**What the exercise asks**
For the word "without", report how many lines of the records below contain it, and nothing more.

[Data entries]
First-principles data

formula  symmetry  case  lab value  method  result
KMn2VS4  P2, No. 3  -  -  HSE  calculated energy band gap 2.08 eV
Li2Fe2WO8  P1, No. 1  -  -  r2SCAN+U  maximum local magnetic moment 3.90 Bohr magnetons; μ_0M 0.00 T; energetic preference for ferromagnetism over the lowest-lying alternative ordering -40 meV per magnetic atom
CsMnF4  R-3, No. 148  -  CsMnF4 (P4/nmm): volume = 16.66 Å³/atom (diffraction)  GGA-PBE  average volume per atom 20.7 A^3/atom
CsAu2As  Pnma, No. 62  -  -  r²SCAN  average volume per atom 32.8 A^3/atom
ThAsTe  P4/nmm  no spin  -  r2SCAN+rVV10  bulk modulus 82 GPa
TlCrCl3  C2/c, No. 15  -  -  r2SCAN+U+rVV10  energy above the convex hull of competing phases -13 meV atom⁻¹
Cs2TiSiO5  C2, No. 5  -  -  r²SCAN  calculated E_g (direct) 4.18 eV
Co3Ga2Ge2  R3m, No. 160  -  -  r²SCAN  E_form -0.09 eV per atom
YMgCo4  F-43m  -  -  GGA-PBE  E_form -0.14 eV per atom
GdMn2  Fd-3m, No. 227  -  saturation magnetisation = 0.27 T (0 K)  r2SCAN+rVV10  maximum local magnetic moment 7.24 Bohr magnetons; μ_0M 0.00 T; abs(P(E_F)) 0.0 %; energetic preference for ferromagnetism over the lowest-lying alternative ordering -294 meV per magnetic atom
ordered K0.5Na0.5S  P6_3/mmc, No. 194  -  -  HSE  calculated energy band gap 2.29 eV
Ba2Cu2CdS4  P-4m2, No. 115  -  -  r²SCAN  E_form -1.30 eV per atom
MoIrPtAl7  I4mm, No. 107  -  -  r²SCAN  E_form -0.61 eV per atom
La4Fe3O12  C2, No. 5  transition: Curie  -  r2SCAN+U fit to orders, mean field  mean-field Curie temperature from energy mapping 203 K
CsTlCr2Cl6  Cc, No. 9  -  -  r2SCAN+U+rVV10  calculated density 4.22 g/cc
ZrO2  Pca21  -  ZrO2 (monoclinic, P21/c): smallest direct gap = 5.3 eV (electron energy loss spectroscopy); ZrO2 (phase not stated): density = 6.1 g/cm³ (ceramic, hot isostatically pressed)  HSE  calculated E_g (direct) 5.70 eV; calculated density 6.04 g/cc; energy above the convex hull of competing phases 22 meV atom⁻¹
CeCo2Ni2Si  Cmmm, No. 65  -  -  GGA-PBEsol  base-10 logarithm of the Kondo temperature in K 4.0; Kondo-model probability of an empty cerium 4f shell 48 %; mean hybridisation ⟨Δ_4f⟩ from −3 to 0 eV relative to E_F 288 meV
CaLaTi2O6  R32, No. 155  -  -  r²SCAN  net spin moment 0.06 μ_B/atom
MoSi2-type FeAl2  -  -  -  r²SCAN  calculated energy band gap 0.00 eV
Heusler Rh2CuSn  Fm-3m  -  -  GGA-PBE  calculated density 10.74 g/cc; energy above the convex hull of competing phases -74 meV atom⁻¹; E_coh per atom 4.87 eV per atom; density of states at the Fermi level 0.43 per eV per atom
KH2I2  P-4m2, No. 115  start: HSE06  -  G₀W₀@HSE06  minimum direct G0W0 band gap (HSE06 starting point) 3.25 eV; G0W0 offset of the lowest direct gap above the band gap (HSE06 starting point) 0.29 eV
ZrMnAl  Imma  -  -  r²SCAN  calculated energy band gap 0.00 eV
TmCuAl  P-62m, No. 189  -  -  r²SCAN  modulus of rigidity 52 GPa; modulus of elasticity in tension 133 GPa
Li2DyPb  Fm-3m, No. 225  -  -  r²SCAN  calculated density 7.93 g/cc; energy above the convex hull of competing phases 147 meV atom⁻¹; density of states at the Fermi level 0.37 per eV per atom
ZnAl2Te4 (zinc aluminum telluride)  C2/m, No. 12  -  -  DD-r2SCANH with spin-orbit coupling  calculated energy band gap 1.93 eV
CrNiRh  Cmmm, No. 65  spin-paired calculation  -  r²SCAN  calculated density 9.90 g/cc; E_coh per atom 4.41 eV per atom; density of states at the Fermi level 1.052 per eV per atom
UAsP  P4/nmm, No. 129  -  -  r²SCAN  calculated density 9.22 g/cc; energy above the convex hull of competing phases -44 meV atom⁻¹; E_coh per atom 4.87 eV per atom; density of states at the Fermi level 0.38 per eV per atom
Lu2ZrS4  P2/m, No. 10  -  -  r²SCAN  net spin moment 0.00 μ_B/atom
Li2BaHfSi2O8  P-3, No. 147  -  -  HSE  net spin moment 0.00 μ_B/atom
LiBeBO3  Cc  -  -  G₀W₀@r2SCAN  calculated difference between the direct and fundamental G0W0 band gaps without excitonic effects 0.26 eV
SrSO3 (strontium sulphite)  R3m, No. 160  -  SrSO3 (orthorhombic): density = 3.9 g/cm³  r2SCAN+rVV10  calculated density 3.79 g/cc; E_coh per atom 4.98 eV per atom
Hf6CoBi2  P-62m, No. 189  -  -  r²SCAN  bulk modulus 122 GPa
First-principles data

Sr2NCl (R-3m) by PBE+D4 → enthalpy of formation -1.54 eV/atom
alpha-tin(II) sulfide by GW (G0W0@PBE) → calculated VBM–CBM gap 1.04 eV; vs observed: band gap = 1.16 eV (orthorhombic (GeS-type, Pnma), single crystal, 20 K, x-polarised optical absorption)
C54 TiGe2 (Fddd) by DFT-r2SCAN → d_max from Ge to its first coordination shell 2.911 Å
Al2PAs (R3m), +1.5% uniaxial strain along [11-20] by DFT-PBE → unit cell dimension a 3.972 Å, c-axis length 19.41 Å, density ρ 2.973 g/cm^3, avg. NN distance r_NN 2.410 Å, minimum distance from P to its nearest neighbors 2.387 Å, d_max from P to its first coordination shell 2.427 Å
In2TeSe, sheet by DFT-HSE06 → calculated VBM–CBM gap 1.87 eV
NaAgO (I4/mmm), started as I4/mmm by DFT-r2SCAN → V/N 17.0 Å³ per atom; vs observed: volume = 17.43 Å³/atom (diffraction)
hexagonal NiIrCo6 (P-6m2, #187) by DFT-PBEsol → V/N 10.9 Å³ per atom
Nb4CN3 (Pm-3m) by PET-OMat-S (machine-learned potential) → enthalpy of formation -0.82 eV/atom
antifluorite Mg2Sn (Fm-3m) by AM05 (remark: doubtful) → electronic density of states near the Fermi level (within about 0.2 eV) 0.073 states/eV per atom
Sb2S3, sheet by DFT-PBE → calculated VBM–CBM gap 0.70 eV
monoclinic SnVS4 (P2/m, #10), on the lattice of VSnSe4 by DFT (LDA) → electronic density of states near the Fermi level (within about 0.4 eV) 0.652 states/eV per atom, maximum local spin moment 0.545 Bohr magnetons
orthorhombic ZrHfSr2O6 (Pmna, #53) by MACE-MPA-0+D3(BJ) (machine-learned potential) → V/N 13.9 Å³ per atom
Mo2S2SeTe (P3m1) by PBE+D3(BJ) → electronic density of states near the Fermi level (within about 0.4 eV) 0.083 states/eV per atom
tetragonal hafnium diselenide (HfSe2) (P4_2/nmc, #137), at 2 GPa by HSE06@PBE → calculated lowest direct bandgap 0.999 eV; vs observed: HfSe2 (1T, P-3m1) at ambient pressure: smallest direct gap = 2.02 eV (reflectivity)
trigonal MoNbN2 (P-3m1, #164) by DFT-r2SCAN → unit cell dimension a 2.888 Å, c-axis length 5.757 Å, density ρ 8.659 g/cm^3, avg. NN distance r_NN 2.194 Å, minimum distance from N to its nearest neighbors 2.186 Å, d_max from N to its first coordination shell 2.220 Å
orthorhombic GaIn2Sb3 (Imm2, #44) by DFT-PBEsol → unit cell dimension a 4.502 Å, unit-cell edge length b 13.51 Å, c-axis length 6.369 Å, density ρ 5.700 g/cm^3, avg. NN distance r_NN 2.704 Å, minimum distance from Sb to its nearest neighbors 2.647 Å
LaPdFeGe2 (F222), -2.4% biaxial strain in the (001) plane by DFT-PBEsol → electronic density of states near the Fermi level (within about 0.4 eV) 0.784 states/eV per atom, maximum local spin moment 2.051 Bohr magnetons, total energy per atom referenced to zero strain 10.38 meV/atom, half-trace of the in-plane stress tensor (compression negative) -3.633 GPa
hexagonal SnGe (P6_3/mmc, #194) by LAK (remark: doubtful: it includes the strain energy of another functional's geometry) → ΔE (vs. I-4m2 phase) 20.55 meV/atom
AgYNF (P3m1) by PBE+D3(BJ) → electronic density of states near the Fermi level (within about 0.2 eV) 0.305 states/eV per atom, mean carrier speed at the Fermi energy 2.483 10⁵ m/s
hexagonal yttrium (Y) (P6_3/mmc, #194), at 6 GPa by DFT-PBEsol → unit cell dimension a 3.437 Å, c-axis length 5.404 Å, density ρ 5.340 g/cm^3, avg. NN distance r_NN 3.352 Å, minimum nearest-neighbour distance for Y 3.352 Å; vs observed: Y (hexagonal, P63/mmc) at ambient pressure: density = 4.5 g/cm³
orthorhombic GeSiO4 (C222_1, #20), +1% biaxial strain in the (010) plane, other dimensions held by MACE-MPA-0 (machine-learned potential) (remark: without LO-TO splitting) → highest phonon wavenumber at q = 0 (without LO–TO splitting) 1067 cm-1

**Task answer**
2